We had a run-in with maya units when referencing our rigs. Here’s what we figured out
- The type of the attribute matters a LOT in these cases, and that includes any custom attributes you create
- Attributes that deal with unit conversion are angle, distance, and unitless (default float attributes)
- Maya’s native units are centimeters and radians. Basically everything at the API level uses these units (with few exceptions)
How Unit Conversion connections work:
- If the type of the attributes to be connected matches (angle, distance, or unitless), then no conversion is added
- If the type doesn’t match, create a unit conversion node. EXCEPT if both ends are api native type for the current scene (unitless is always native type)
So a unitless attribute connected to a distance attribute when the scene is in centimeters will not create a conversion node. But the same connection made when the scene is in meters, or inches will. And a connection between distance and angle when the units are set to centimeters and radians will not create a unit conversion node.
Thoughts on conversion
Attributes of type distance or angle are always stored and passed in native units, but will be displayed in current scene units
You can prove this to yourself if you create a float attribute, and connect it to an angle. You’ll get a unit conversion node of
0.017 (degrees to radians). However, the controlled angle will display the same value as the controlling attribute. This is because the actual value passed is in radians, but there is an implicit conversion from radians to degrees for display in the UI.
In that case, because the float is connected to an angle when the scene is in degrees, maya assumes that you meant that attribute to be interacted with as degrees, and therefore any animation or whatever on that value will always be in degrees, no matter how you change the scene units because that attribute is unitless.

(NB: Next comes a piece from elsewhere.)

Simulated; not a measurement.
{"series": "Guests put into the same voids of amorphous MoN, in which only the guest changes", "guest": "W", "host": "amorphous MoN", "what": "One extra W atom, put in turn into each cell's roomiest void and the roomiest that lies 4.5 Å or more from that, and the lowest way that was found out of the place in which it comes to rest. That can be the site of a host atom, which it has pushed away. These are single hops, often uphill or with neighbours moving too, and not a path across the film.", "method": "Plane-wave PAW DFT in our DFT code, in neutral cells at the host's own lattice, with a Gaussian smearing of 0.1 eV and no vibrational terms. r²SCAN relaxed the atoms to about 0.025 eV/Å, and ran climbing-image elastic bands to 0.06, at the one k-point (¼, ¼, ¼) and without the program's default test that a top has only one unstable direction. Its energies are single points with a search for lower electronic states, on a shifted 2×2×2 mesh, with a smooth cutoff centred on 510 eV, and are extrapolated to no smearing. PBEsol and RPBE have the same structures, scaled to the host's volume in that functional, with no relaxation or search of their own, so a very low barrier can come out negative. They start from r²SCAN's state, or for a foreign guest from V to Ni afresh, with a moment on it.", "search": "The learned potential PET-MAD-S 1.6 let the guest fall, up to six times, to any lower state that it found within 2 Å or behind a barrier under 0.3 eV. It then pulled it in up to 16 directions until it rested in a well 2 Å or more away, and relaxed up to six of those paths. r²SCAN ran up to four of the lowest. From r²SCAN's start, another learned potential then made bands to up to 32 points around the guest, and r²SCAN ran up to three of the lowest. Where r²SCAN met a lower start, both searches proposed again from there, for up to six rounds in all. r²SCAN's lowest band from the last start that moves the guest 1.8 Å or more is given, with any that ends in a well preferred.", "definitions": "The solution energy is the cell's with the guest, less the host's and that of an atom of the guest's element. Where the host relaxed to a lower state once the guest was taken out, that state is the reference (host_settled_by_eV). The barrier is the path's top over its start, and the top over the element is the sum of those two. Any settling of the glass along the path counts in its top and end. An element's reference is its crystal, relaxed in each functional: body-centred cubic W. A rate is (kT/h) exp(−barrier/kT), with that prefactor assumed, for a guest that is already at the start. It ignores the hop back, and so is no rate of diffusion. Neighbours lie within 0.45 Å of the sum of the two covalent radii. Charges and volumes are Bader's, and are null where the program warned of unstable basins at or beside the guest, and for Be, whose charges proved erratic. Moments are Hirshfeld's, and in a host that is otherwise no magnet a small one on the cell alone may be an artefact. atoms_near lists those within 3.6 Å of the guest, by their x, y and z from it in Å. band is at the one k-point, and gives each image's distance of the guest from its start in Å, and its energy in eV. Of the other bands, an unfinished one was usually stopped as too high, so its top is no saddle, and one to no well ends under 0.05 eV below its top. band's_warnings are the program's own codes. estimated_change_at_a_relaxed_volume_eV comes from the pressures and the bulk modulus, and isn't included in any value.", "lab_check": "This missed its check. It rests on three loose measurements of Cu's activation energy, with a mark of 25% on average. The last probably includes the energy of solution, and our mean top over the element is 58% under it. We found no value that we could use for amorphous Ta–N, Ta–Si–N, Ti–Si–N, W–N or a carbide. In 32 scored cases in metallic glasses the same barrier was on average 53% off, and too low in all. So these single hops' barriers and rates shouldn't be taken for those of long-range diffusion. No solution energy was checked.", "known_errors": "Sites differ, so in nitrides and carbides a case's mean solution energy has a standard error of about 0.24 eV (34% of its typical size), and its mean barrier one of 0.23 eV (18%). In other hosts those are 0.16 eV (26%) and 0.18 eV (16%). A missed path leaves a barrier too high, and a missed site leaves a solution energy too high and usually its barrier too low. The later rounds of the search lowered the first round's top by over 0.1 eV in 161 of 791 voids. In 5% of hops the motion across the top is chiefly the host's, so the barrier of the guest's own step may differ. In 15 cases, a search twice as hard from another seed moved 90 solution energies by a mean of 0.24 eV (31% of their mean size): 22 down and 14 up by over 0.1 eV, and at worst by 2.0. It moved 88 barriers by a mean of 0.29 eV (22% of their mean size): 22 down and 24 up by over 0.1 eV, and at worst by 2.5. It moved those 15 cases' mean barriers by a mean of 0.16 eV (12% of their mean size). Going from the one k-point to the mesh moved 1309 barriers of voids and vacancies by a mean of 0.05 eV (5% of their mean size), and a 3×3×3 mesh then moved 16 voids' barriers by a mean of 0.02 eV (1% of their mean size). VASP's r²SCAN, on the same structures, differed from 23 barriers by a mean of 0.005 eV (0.5% of their mean size). The test of a top's order left 13 voids' barriers unchanged, 12 of them in metallic glasses. Three more, in trial cells of nitrides, gave no comparison, as the repeat found a lower start. No larger cell was tried.", "the_host": {"cells": "3 periodic cells with no surface, chosen from four or five for a low energy and no strong Bragg peak, though so small a cell can be partly ordered or demixed. Learned potentials quenched them from the melt (NEP89, under 1 GPa, at about 400 K/ps; PET-MAD-S 1.6 at about 200 K/ps), with springs to keep hot anions from pairing. The learned PET-MAD-S 1.6 annealed each briefly and kept whichever of 430 or more local disturbances, swaps of unlike atoms among them, lowered it, and r²SCAN relaxed it to about zero stress. Such a glass can still settle further, and a deposited film can be more porous, less pure or crystalline.", "atoms_in_a_cell": {"Mo": 56, "N": 56}, "in_r²SCAN_without_spin": {"density_g_cm3": 7.95, "one_cell's_rough_bulk_modulus_GPa": 240, "states_at_the_Fermi_level_per_eV_and_atom": 0.39, "mean_Bader_charges_e": {"Mo": 1.4, "N": -1.4}}}, "over_the_voids": {"solution_energy_eV": {"count": 6, "mean": {"r²SCAN": 0.78, "PBEsol": 0.25, "RPBE": 0.91}, "r²SCAN's_range": [0.38, 1.24], "r²SCAN's_standard_error": 0.16, "methods'_agreement_beyond_0.05_eV": {"on_each_member's_sign": {"agree": 4, "disagree": 2}, "on_each_pair's_order": {"agree": 12, "disagree": 0, "too_close_to_tell": 3}}}, "barrier_eV": {"count": 6, "mean": {"r²SCAN": 1.23, "PBEsol": 1.27, "RPBE": 1.07}, "r²SCAN's_range": [0.73, 1.83], "r²SCAN's_standard_error": 0.18, "methods'_agreement_beyond_0.05_eV": {"on_each_member's_sign": {"agree": 6, "disagree": 0}, "on_each_pair's_order": {"agree": 12, "disagree": 2, "too_close_to_tell": 1}}}, "top_over_the_element_eV": {"count": 6, "mean": {"r²SCAN": 2.01, "PBEsol": 1.51, "RPBE": 1.99}, "r²SCAN's_range": [1.35, 2.56], "r²SCAN's_standard_error": 0.18, "methods'_agreement_beyond_0.05_eV": {"on_each_member's_sign": {"agree": 6, "disagree": 0}, "on_each_pair's_order": {"agree": 11, "disagree": 1, "too_close_to_tell": 3}}}}, "voids": [{"cell": 1, "solution_energy_eV": {"r²SCAN": 0.82, "PBEsol": 0.22, "RPBE": 1.03}, "barrier_eV": {"r²SCAN": 1.74, "PBEsol": 2.19, "RPBE": 1.74}, "top_over_the_element_eV": {"r²SCAN": 2.56, "PBEsol": 2.4, "RPBE": 2.77}, "end_over_start_eV": {"r²SCAN": 1.03, "PBEsol": 1.52, "RPBE": 1.06}, "log10_of_the_hop's_rate_per_s": {"100 °C": {"r²SCAN": -10.6, "PBEsol": -16.6, "RPBE": -10.6, "spread": 6.0}, "400 °C": {"r²SCAN": 0.1, "PBEsol": -3.2, "RPBE": 0.1, "spread": 3.3}}, "in_r²SCAN": {"start's_distance_from_the_void_Å": 0.2, "at_the_start": {"neighbours": {"Mo": {"count": 8, "shortest_Å": 2.7, "mean_Å": 2.94}, "N": {"count": 6, "shortest_Å": 2.08, "mean_Å": 2.15}}, "charge_e": 1.83, "volume_Å³": 11.3, "moment_μB": 0.0, "atoms_near": "N 0.80 1.61 1.06; N 0.75 -1.96 -0.24; N -1.98 -0.54 -0.55; N -0.33 -0.93 1.93; N 1.63 0.67 -1.28; N -0.77 1.33 -1.59; Mo 0.60 2.54 -0.70; Mo -2.37 1.49 -0.17; Mo -1.19 -2.42 -0.90; Mo 2.67 0.94 0.42; Mo 0.46 0.13 -2.84; Mo -2.35 -1.28 1.26; Mo -0.94 2.15 2.07; N -0.60 -1.59 -2.79; N -2.57 0.75 1.93; N 2.62 -0.32 2.02; Mo 0.23 -2.93 1.62; N -1.24 3.24 0.10"}, "host_atoms_displaced_over_1_Å_at_the_start": {}, "rise_in_the_cell's_pressure_on_insertion_GPa": 0.55, "estimated_change_at_a_relaxed_volume_eV": {"solution_energy": -0.01, "barrier": -0.02}, "at_the_top": {"neighbours": {"Mo": {"count": 8, "shortest_Å": 2.6, "mean_Å": 3.06}, "N": {"count": 6, "shortest_Å": 1.97, "mean_Å": 2.2}}, "charge_e": 1.8, "volume_Å³": 12.0, "moment_μB": 0.0, "atoms_near": "N 0.24 0.68 -1.83; N -1.25 -1.30 -0.80; N -1.11 0.22 1.72; N 1.70 0.94 0.82; N -0.40 2.35 0.08; Mo -1.23 -1.97 1.17; N 0.63 -1.64 2.04; Mo -2.34 1.24 0.52; Mo 1.53 2.05 -0.96; Mo 0.32 1.86 2.15; Mo 0.00 -2.88 -0.99; N 2.83 0.25 -1.65; N 1.90 -2.66 -0.40; Mo 1.58 -0.39 -3.03; Mo 3.45 0.08 0.23; N -3.42 0.17 -0.81"}, "moving_most_across_the_top": "Mo, 2.7 Å from the guest", "at_the_end": {"neighbours": {"Mo": {"count": 9, "shortest_Å": 2.73, "mean_Å": 3.02}, "N": {"count": 5, "shortest_Å": 2.0, "mean_Å": 2.08}}, "charge_e": 1.79, "volume_Å³": 11.8, "moment_μB": 0.0}, "jump_Å": 2.63, "neighbours_left_behind": 8, "other_atoms_that_moved_over_1_Å": ["Mo 2.4"], "band": [[0.0, 0.0], [0.3, 0.18], [0.5, 0.4], [0.5, 0.68], [0.8,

And If you didn’t do it like that, then when you referenced an already animated file into another with different units, then the animation would necessarily change
Our biggest takeaway from that experience was always always always make sure that when you create attributes that are supposed to be angles, you make the attribute an angle type, and when they’re supposed to be distances, you make them distance type. You can’t do that through the “Add Attribute…” menu item, you’ve gotta do it through code. We also had to go back through all our custom c++ nodes, update the attribute types, and recompile them to get the expected behavior.